■ DIRECTIONS:
1. List the three specific business tasks or products that the post on small business programs gives when it describes what 4GLs are domain specific languages for.
2. According to the post on small business programs, how many transaction processing systems are covered by the summary data in Clive Wrigley's 1988 PhD thesis?
** SELECTED EXTRACT follows **
Small business programs: A dataset in the research void
My experience is that most of the programs created within organizations are very short, i.e., around 50–100 lines. Sometimes entire businesses are run using many short programs strung together in various ways. These short programs invariably make extensive use of the functionality provided by a much larger package that handles all the complicated stuff.
In the software development world, these short programs are likely to be shell scripts, but in the much larger ecosystem that is the business world these programs will be written in what used to be called a fourth generation language (4GL). These 4GLs are essentially domain specific languages for specific business tasks, such as report generation, or database query products, and for some time now spreadsheets.
The business software ecosystem is usually only studied by researchers in business schools, but short programs, business or otherwise, are rarely studied by any researchers. The source of such short programs is rarely publicly available; even if the information is not commercially confidential, the program likely addresses one group’s niche problem which is of no interest to anybody else, i.e., there is no rationale to publishing it. If source were available, there might not be enough of it to do any significant analysis.
I recently came across Clive Wrigley’s 1988 PhD thesis, which attempts to build a software estimation model. It contains summary data of 26 transaction processing systems written in the FOCUS language (an automated code generator).
For many organizations, there is a fundamental difference between business related problems and scientific/engineering problems, in that business problems tend to involve simple operations on lots of distinct data items (e.g., payroll calculation for each company employee), while scientific/engineering often involves a complicated formula operating on one set of data. There are exceptions.
4GLs enable technically proficient business users to create and maintain good enough applications without needing software engineering skills (yes, many do create spaghetti code), because they are not writing thousands of lines of code. The applications often contain many semi-self-contained subcomponents, which can be shared or swapped in/out. The small size makes it easier to change quickly, and there is direct access to the business users, it’s an agile process decades before this process took off in the world of non-4GL languages.
** End of SELECTED EXTRACT **
** DATASET follows **
O -1.26 -9.862 0.142
O 1.442 -9.949 0.22
Na -3.23 -9.255 1.791
O -4.244 -11.246 1.888
O 4.065 -11.199 1.913
La 3.021 -9.104 1.909
O 1.422 -7.356 1.928
La 2.574 -5.298 1.889
O -0.04 -11.788 1.969
La -2.541 -5.572 2.012
O 0.039 -4.328 1.952
O -1.635 -7.774 2.379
** End of DATASET **
■ SOLUTIONS TO THE PROBLEMS:
1.
- Report generation
- Database query products
- Spreadsheets

2. The summary data covers 26 transaction processing systems.